It's kinda long because the prompt requires about 1000 words and I apologize. After skimming it, could you tell me how it flows and if there are any glaring problems or something that kinda annoys you? Thanks! :))))

Describe an event, achievement, or experience of which you are particularly proud but that will not show up on a resume, may not garner any recognition, and does not appear anywhere else on your admission application. This essay should not exceed 1,000 words in length.

Breathe in. Breathe out. I open my eyes and see the grand piano that I would be sitting at only moments later. From beyond the curtains, a thousand, no two thousand or maybe even a million pairs of eyes were searching the stage, waiting for the next performer. As I blankly read and reread the sheet music of the Chopin Scherzo No.1 that the audience will enjoy later, I distinctly remembered how nonchalantly I agreed to participate in the student recital at the Grand Theatre in AhCheng a month prior and the slight excitement at the thought that I would also receive a small sliver of fame. But it was much too dangerous for any regrets or doubts to bar me from a rewarding debut and the knowledge that I had successfully entertained a couple thousand people. Breathe in. Breathe out.

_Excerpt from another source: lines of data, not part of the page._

Computed values

Calculations on the TiN(100)/RbTmO$_{2}$(10-14) interface, coincidence cell 2 with r2SCAN+rVV10 with HSE06 band edges (remark: this method failed a lab check: a barrier's change between two metals on one substrate; 4f levels left out) yield an n-SBH of 1.23 eV and a p-SBH of 3.89 eV.

With r2SCAN+rVV10 with HSE06 band edges, we obtain for the ZrRh$_{3}$(110)/CuAlS$_{2}$(101) interface (remark: this method failed a lab check: a barrier's change between two metals on one substrate) an n-SBH of 1.84 eV and a p-SBH of 1.30 eV.

With r2SCAN+rVV10 with HSE06 band edges, we obtain for the β-MoTe$_{2}$(001)/PtS$_{2}$(0001) interface (remark: this method failed a lab check: a barrier's change between two metals on one substrate) an n-SBH of 0.418 eV and a p-SBH of 0.781 eV.

With r2SCAN with HSE06 band edges, we obtain for Co$_{2}$Si/Ge(001) an n-SBH of 0.634 eV and a p-SBH of 0.0187 eV.

With r2SCAN+rVV10 with HSE06 band edges, we obtain for P63/mcm Zr5Al3C(10-10) on F-43m InP(110) (remark: this method failed a lab check: a barrier's change between two metals on one substrate) an n-SBH of 0.0817 eV and a p-SBH of 1.30 eV.

With r2SCAN+rVV10 with HSE06 band edges, we obtain for the Ir$_{4}$Si$_{5}$(001)/Cu$_{2}$CdSiTe$_{4}$(103) interface, coincidence cell 2 (remark: this method failed a lab check: a barrier's change between two metals on one substrate) an n-SBH of 0.621 eV and a p-SBH of 0.519 eV.

Calculations on the NbP(001)/Ag$_{2}$O$_{3}$(010) interface with r2SCAN+rVV10 with HSE06 band edges (remark: this method failed a lab check: a barrier's change between two metals on one substrate) yield an n-SBH of 0.347 eV and a p-SBH of 1.35 eV.

Calculations on the ScAl$_{3}$(100)/Mg$_{2}$SiO$_{4}$(101) interface with r2SCAN+rVV10 with HSE06 band edges (remark: this method failed a lab check: a barrier's change between two metals on one substrate) yield an n-SBH of 2.17 eV and a p-SBH of 4.61 eV.

With r2SCAN+rVV10 with HSE06 band edges, we obtain for the LaZn(100)/NaH(100) interface (remark: this method failed a lab check: a barrier's change between two metals on one substrate) an n-SBH of 1.52 eV and a p-SBH of 3.38 eV.

Calculations on the Au(111)/AlP(110) interface, coincidence cell 3 with r2SCAN+rVV10 with HSE06 band edges (remark: this method failed a lab check: a barrier's change between two metals on one substrate) yield an n-SBH of 0.953 eV and a p-SBH of 1.31 eV.

With r2SCAN+rVV10 with HSE06 band edges, we obtain for Im-3m Nb(110) on Cmc21 Cs2S3(110) (remark: this method failed a lab check: a barrier's change between two metals on one substrate) an n-SBH of 1.91 eV and a p-SBH of 0.506 eV.

With r2SCAN+rVV10 with HSE06 band edges, we obtain for the TiAl(001)/Y$_{2}$O$_{3}$(110) interface (remark: this method failed a lab check: a barrier's change between two metals on one substrate) an n-SBH of 0.940 eV and a p-SBH of 4.74 eV.

Calculations on Nb(110)/CaTiO$_{3}$(001) with r2SCAN+rVV10 with HSE06 band edges yield an n-SBH of 0.0105 eV.

With r2SCAN+rVV10 with HSE06 band edges, we obtain for the FeRh(111)/GaGeTe(0001) interface (remark: this method failed a lab check: a barrier's change between two metals on one substrate) an n-SBH of 0.363 eV and a p-SBH of 0.441 eV.

Calculations on Pd(001)/WO$_{3}$(−101) with r2SCAN+rVV10 with HSE06 band edges yield an n-SBH of 0.114 eV.

Calculations on Cd(0001) on HfO2(111) (baddeleyite structure) with r2SCAN+rVV10 with HSE06 band edges yield an n-SBH of 1.55 eV.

formula  space group  method  calculated band gap [eV]
VCoNiAl  F-43m  r²SCAN  0.00
ZrH2S  Pmmn  r²SCAN  0.00
Ca3AsBr3  Pm-3m  HSE  2.49
K2(ClF4)(HF2)  P-1  r²SCAN  4.22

PBE run on ScTaO₄ in Cmc2₁, No. 36 finished: lattice constant a = 3.751 Å, lattice constant b = 15.92 Å, lattice constant c = 5.264 Å, density = 6.127 g/cm³, mean distance to the nearest neighbour = 1.970 Å, mean distance from Sc to its 7 nearest neighbours = 2.276 Å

WMo2O6 (space group P42/mnm), at 300 K by r2SCAN+U => lattice heat conductivity 26 W m-1 K-1, isotopically pure lattice thermal conductivity 27 W m-1 K-1, κ_lat (grain size 100 nm) 13 W m-1 K-1, thermal diffusivity due to phonons 9.9 mm²/s, volumetric heat capacity at constant volume 2.62 MJ/(m³ K), heat-capacity-weighted anharmonic linewidth (% of frequency) 0.84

First-principles data

1. PdGa2 [Fm-3m], (311) surface: r2SCAN meta-GGA surface energy γ 0.9 J m-2
2. GaAlSb2 [R3m]: HSEsol theoretical electronic band gap 1.0 eV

It was a swelteringly hot summer in 2008 and besides the Beijing Olympics and the $100 million dollar opening ceremony, there was little to look forward to. Naturally, when my piano teacher, Professor Ding, contacted me a few weeks prior to the end of school about an opportunity to go on an "extremely rewarding piano tour of major Chinese cities," I jumped on the opportunity and the plane to China. It seemed like an almost impossibly opportune event to both do something that I enjoyed immensely as well as visit the extended family that I had not seen since I emigrated from China about 10 years prior. At the time, I was brimming with confidence after a string of successful recitals at the local church as well as a paid, two-hour recital at the senior community where my mother works. Piano was for me not only a paying profession, it seemed, but also a way for me to connect to a whole different community. Much as a comic artist belongs at Comic Con or a collector belongs at an auction, I felt like I belonged in the piano community, consistently partaking in group recitals and solo recitals and sharing my interpretation of music while receiving criticism and praise that will help me improve.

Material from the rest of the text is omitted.